P.S. Have had to put up with some crappy drivers whilst staying in Taupo: on the way to the falls, I had to take a left off of a busy road followed by a quick right, and got pipped at for the pleasure of doing so by some obviously blind bint of a woman. Had a few drivers turn off in front of me not bothering to indicate too. More observations:-
‘Ratana’ is a national Maori religion - fused with Christianity, they both share Sunday as the Sabbath - and the Maori lady owner at the Taupo hostel informs me that Wanganui hosts their main church (if only I’d known!).
The flies here are REALLY annoying (think I’ve mentioned that one before). How is it they know to get indoors when the cold weather starts? Apparently they all gang up inside for the duration of winter, just starting to die off when it gets seriously cold, before hitting the outdoors again as spring picks up. Seems to me they have disconcertingly clever insects in this country.

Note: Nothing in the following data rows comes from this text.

Calculated properties

Compound, Space group, Case, Method, Remark, Result
SiH₃Cl* dissociation to SiH₃* and Cl* on NiSi(010) with mixed Ni/Si termination (indexed with b < a < c), -, -, harmonic transition-state theory on r2SCAN+rVV10//rev-vdW-DF2, the same calculation in rev-vdW-DF2 missed its lab check on barriers; a pose with a barely broken bond is lower, log10 of the backward rate constant in site⁻¹ s⁻¹ at 300 °C and unit coverages 5.2
"substitutionally doped 2H-WSe₂ (P63/mmc, Ta on W, site fraction 12.5%, N_Ta = 2.0×10²¹ cm⁻³)", -, "bulk layered structure, periodically repeated neutral impurities, r2SCAN+rVV10 lattice of the pure host, spin-orbit coupling not included", HSE06 on r2SCAN+rVV10 geometries, this method missed its lab check, calculated change in E_g with doping (host-like valence edge to host-like conduction edge) -0.170 eV
gaseous In(NH2), -, name: amidoindium, ωB97M-V//ωB97X-D3(BJ), -, "N 2p contribution to the hole orbital after ionisation without geometry relaxation 91 %; In 5p contribution to the hole orbital after ionisation without geometry relaxation 7 %; r_rms (ionized orbital, vertical ionization) 1.2 angstrom"
gas-phase abstraction CuCl + H → Cu + HCl, -, -, transition-state theory with Eckart tunneling on PBE0-D3(BJ)//ωB97X-D3(BJ), "not checked against measurements; in ωB97M-V at 300 °C it's limited by collisions, so only an upper bound; overstated, as the saddle lies below the reactants", "log10 k at 100 °C (high-pressure limit, k in cm³ molecule⁻¹ s⁻¹) -8.7; log10 k at 200 °C (high-pressure limit, k in cm³ molecule⁻¹ s⁻¹) -8.6; log10 k at 300 °C (high-pressure limit, k in cm³ molecule⁻¹ s⁻¹) -8.6; log10 k at 400 °C (high-pressure limit, k in cm³ molecule⁻¹ s⁻¹) -8.5"
amorphous TiO₂ with 4.1 OH/nm², -, "bis(ethylcyclopentadienyl)ruthenium adsorbed, 1.46 nm² supercell, gas pressure 10 Pa", transition-state theory on r2SCAN+rVV10, not checked against measurements; one patch of a glass that a learned potential made, "log10 of the equilibrium fractional coverage by the intact molecule at 250 °C, ignoring reactions -2.4"
isolated neutral V–Hf atom pair, -, most stable electronic state found within the spin-unrestricted approach, scalar-relativistic r2SCAN, "spin-contaminated, so the true ground state's may differ", number of excess majority-spin electrons at a distance of 1.5 Å 1
acid dissociation [Cu(C₆H₄O₂)(H₂O)₂] ⇌ [Cu(C₆H₄O₂)(OH)(H₂O)]⁻ + H⁺ in water, -, "ligand, in any protonation state: catecholate", PBE0-D3(BJ)/SMD//B3LYP-D4 with 12 explicit outer waters, "the same calculation in ωB97M-V/SMD missed its lab check; the method's mean absolute error on like measurements is 2.2 log units; a ligand is largely a radical, so the oxidation state is only formal", "dissociation constant (pKa, 25 °C) 1.9"
gas-phase dissociative ionization e⁻ + GeHEt3 → GeEt3⁺ + H + 2 e⁻, -, -, PBE0-D3(BJ)//ωB97X-D3(BJ), not checked against measurements, thermodynamic threshold energy at 0 K 9.50 eV
TiN, Fm-3m, "Na migration by the vacancy mechanism, on Ti's site, paired with a vacancy of Ti", PBEsol on r2SCAN geometries, the same calculation in r2SCAN missed its lab check, E_a for diffusion at constant c_v 3.95 eV
MgO, Fm-3m, "F on O's site, charge +1, no free-carrier scattering, 1e20 defects/cm³, 300 K, relaxation-time approximation", r2SCAN + T-matrix and Boltzmann transport, this method missed its lab check on dopants that give free carriers; the defect's scattering is probably a little low, frequency below which phonons contribute 50% of κ_L 6.2 THz; phonon mean free path at 50% cumulative thermal conductivity 38 nm
a-InGaZnO (In:Ga:Zn = 2:2:1), -, "Ga atom (bonded to 4 O; to 5 O without the defect; 3.79 Å from the defect) at interstitial H (charge -1; as H on metal; nearest metals Ga at 1.8 Å, In at 1.9 Å, Ga at 2.8 Å, In at 3.1 Å and In at 3.3 Å)", HSE06 on r2SCAN geometries, such values missed their lab check; a learned potential made the glass; usually not the lowest form at this charge, ⁷¹Ga quadrupolar coupling constant C_Q 20.9 MHz
gas-phase reaction BeEt2 → BeEt + Et, -, -, CCSD(T)//PBE0-D3(BJ), not checked against measurements, bond strength as the dissociation enthalpy at T = 298 K 359.6 kJ mol⁻¹
the gas-phase dissociative electron attachment e⁻ + InCl(NH2) → In(NH2) + Cl⁻, -, -, B2GP-PLYP-D3(BJ)//ωB97X-D3(BJ), not checked against measurements, thermodynamic threshold energy at 0 K -1.33 eV
carbon-doped oxide (SiCOH) with one CH3 for every three Si (amorphous Si₃₀C₁₀O₅₅H₃₀ model), -, "one HCl molecule, at the migration bottleneck of one glass model, centred 1.31 Å from the nearest atom before gas insertion, tightest contact 2.37 Å from guest H to host H", transition-state theory on r2SCAN+rVV10, "not checked against measurements; the glass is a bond-switching model; what the saddle joins is unconfirmed; a lower path may be missing; the top is approximate, as no saddle converged; uncertain by an order of magnitude or more; a real film may be far more permeable", common logarithm of that cell's permeation coefficient in mol/(m s Pa) for a dilute gas at 200 °C -20.6; common logarithm of that cell's permeation coefficient in mol/(m s Pa) for a dilute gas at 400 °C -18.8
gas-phase reaction Al(N(CH3)2)F2 → Al(CH3N)F2 + CH3, -, -, CCSD(T)//PBE0-D3(BJ), not checked against measurements, molar enthalpy of reaction at 298 K 374.0 kJ mol⁻¹
a free-standing (100) film of 2 cation layers cut from monoclinic (P21/c) Hf0.5Zr0.5O2, -, "Hf and Zr in alternate planes, bare", r2SCAN+rVV10, not checked against measurements, surface stress component parallel to the 5.21 Å lattice vector (positive = tensile) 0.05 N/m; tension-positive surface stress at right angles to the cell's 5.21 Å side -1.10 N/m; magnitude of the shear component of the surface stress along the 5.21 Å axis 0.01 N/m
wurtzite-phase AlN(0001) layer between two aluminum (111) contacts held at the same potential, -, "8 cation planes thick, fcc Al strained to fit the film, abrupt single-domain model, polarized from bottom to top, with one N moved from the film's outermost layer into the electrode at the top interface, one per 58 Å², neutral cell, planes counted from the interface that the polarization points away from", r2SCAN+rVV10, not checked against measurements; an electrode reconstructed, average atoms-in-molecules (AIM) charge per cation in cation layer 7 2.31 e; average atoms-in-molecules (AIM) charge per cation in cation layer 8 1.83 e
isolated neutral I–Xe atom pair, -, "collision: head-on, energy: CM frame, electronic state: lowest found", scalar-relativistic Hartree-Fock, not checked against measurements, distance of closest approach r_0 at E = 1 eV 2.893 angstrom; distance of closest approach r_0 at E = 3 eV 2.509 angstrom; distance of closest approach r_0 at E = 10 eV 2.104 angstrom; distance of closest approach r_0 at E = 30 eV 1.733 angstrom; distance of closest approach r_0 at E = 100 eV 1.355 angstrom; distance of closest approach r_0 at E = 300 eV 1.042 angstrom
gas-phase ion-pair formation e⁻ + C5F10O → i-C3F7⁻ + CF3CO⁺ + e⁻, -, parent molecule: perfluoro(3-methyl-2-butanone), PBE0-D3(BJ)//ωB97X-D3(BJ), not checked against measurements, thermodynamic threshold energy at 0 K 9.46 eV
a-InGaZnO (In:Ga:Zn = 1:3:6), -, "O atom (bonded to 1 In, 1 Ga and 2 Zn; 3.43 Å from the defect) at interstitial H (charge -1; as a hydroxyl; nearest metals Zn at 2.4 Å, Zn at 2.4 Å, Zn at 2.6 Å, Zn at 2.7 Å and In at 2.7 Å)", LAK on r2SCAN geometries, "such values missed their lab check; a learned potential made the glass; it may ionize in a larger cell; metals trap two of the electrons, and in HSE06 such forms are almost never as stable as charge +1", oxygen-17 quadrupolar coupling C_Q -1.93 MHz
gas-phase reaction MoI3 → MoI2 + I, -, -, ωB97M(2)//PBE0-D3(BJ), not checked against measurements, molar enthalpy of reaction at 298 K 257.1 kJ mol⁻¹
"hydroxylated α-cristobalite SiO₂(101) (single silanols, 4.9 OH/nm²)", -, "band of the C-H stretch of CH bonded to two C (5 modes per cell) at the reacting site after the step O-H* + SiPh(OMe)3 → O-SiPh(OMe)2* + MeOH, supercell cross-section 1.6 nm²", r2SCAN+rVV10, such values missed their lab check in r2SCAN+rVV10; the product may have lower forms, position of the band's lowest-lying mode in the harmonic approximation 3128 cm⁻¹; upper end of the band's harmonic frequency range 3179 cm⁻¹; ν̃_harm (E ⊥ surface) 3171 cm⁻¹; ν̃_harm for in-plane polarised light 3151 cm⁻¹
substitutional B at the Al site 4.9 Å below the Al/Sc-terminated Al₃Sc(111) surface, -, -, r2SCAN+rVV10 on rescaled rev-vdW-DF2 geometries, the same calculation in rev-vdW-DF2 missed its lab check on pure metals, E_form(B_Al) with respect to BH₃(g) − 3/2 H₂(g) and solid Al 1.14 eV
indium-doped Si₃Ge (P-4m2) with [In_Ge] = 1.5×10²¹ cm⁻³ (12.5% of that sublattice), -, "ordered alloy supercell, periodic charge-neutral doping, pristine r2SCAN lattice constants, SOC not included", DFT (r2SCAN), the same calculation in HSE06 missed its lab check, calculated change in E_g with doping (host-like valence edge to host-like conduction edge) -0.178 eV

New Zealand has some world famous wood, sourced from trees known as ‘kauri’. Having vast, incredibly firm, straight trunks and reaching sky-rocketing heights, these were much sought after during the early colonial days (both for export and for settlement). Most of the older houses in New Zealand are built from it. Now these trees are protected, being few and far between. Speaking of trees, I passed my first stretch of harvested timber coming into Taupo yesterday: several square miles of deforested land, piles of wood laid out crudely, looking like a large, wood landfill site. I think I could make out the trees surrounding the manmade clearing quivering.